The reason of these privations simply was, that it cost money to live in Kansas in “ adherence to the cause of freedom,” (see the tombstone inscription again,) but not so much to live at North Elba; and therefore the women must stint themselves that the men might continue their Kansas work. But when the father came upon his visits, he never came empty-handed, but brought a little money, some plain household stores, flour, sugar, rice, salt fish; tea and coffee they do not use. But what their standard of expense is may be seen from the fact that Mrs. Brown seemed to speak as if her youngest widowed daughter were not totally and absolutely destitute, because her husband had left a property of five sheep, which would belong to her. These sheep, I found on inquiry, were worth, at that place and season, two dollars apiece: a child of sixteen, left a widow in the world, with an estate amounting to ten dollars! The immediate financial anxieties of Mrs. Brown herself seemed chiefly to relate to a certain formidable tax bill, due at New Year's time; if they could only weather that, all was clear for the immediate future. How much was it, I asked, rather surprised that that wild country should produce a high rate of taxation. It was from eight to ten dollars, she gravely said; and she had put by ten dollars for the purpose, but had had occasion to lend most of it to a poor black woman, with no great hope of repayment. And one of the first things done by her husband, on recovering his money in Virginia, was to send her, through me, fifteen dollars, to make sure of that tax bill.
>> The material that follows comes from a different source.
{"compound": "Cu3AsTe4", "space_group": "I-42m", "method": "PET-MAD-S 1.6 (machine-learned potential)", "enthalpy of formation [eV atom⁻¹]": -0.08}
{"compound": "cubic BaPtSn", "space_group": "No. 198", "method": "DFT (LDA)", "near-Fermi-level density of states (DOS, window half-width ≈ 0.4 eV) [states/eV per atom]": 0.322}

I see, on looking back, how bare and inexpressive this hasty narrative is; but I could not bear to suffer such a privilege as this visit to pass away unrecorded. I spent but one night at the house, and drove away with Mrs. Brown, in the early frosty morning, from that breezy mountain home, which her husband loved (as one of them told me) “because he seemed to think there was something romantic in that kind of scenery.” There was, indeed, always a sort of thrill in John Brown's voice when he spoke of mountains. I never shall forget the quiet way in which he once told me that “ God had established the Alleghany Mountains from the foundation of the world that they might one day be a refuge for fugitive slaves.” I did not then know that his own home was among the Adirondacks.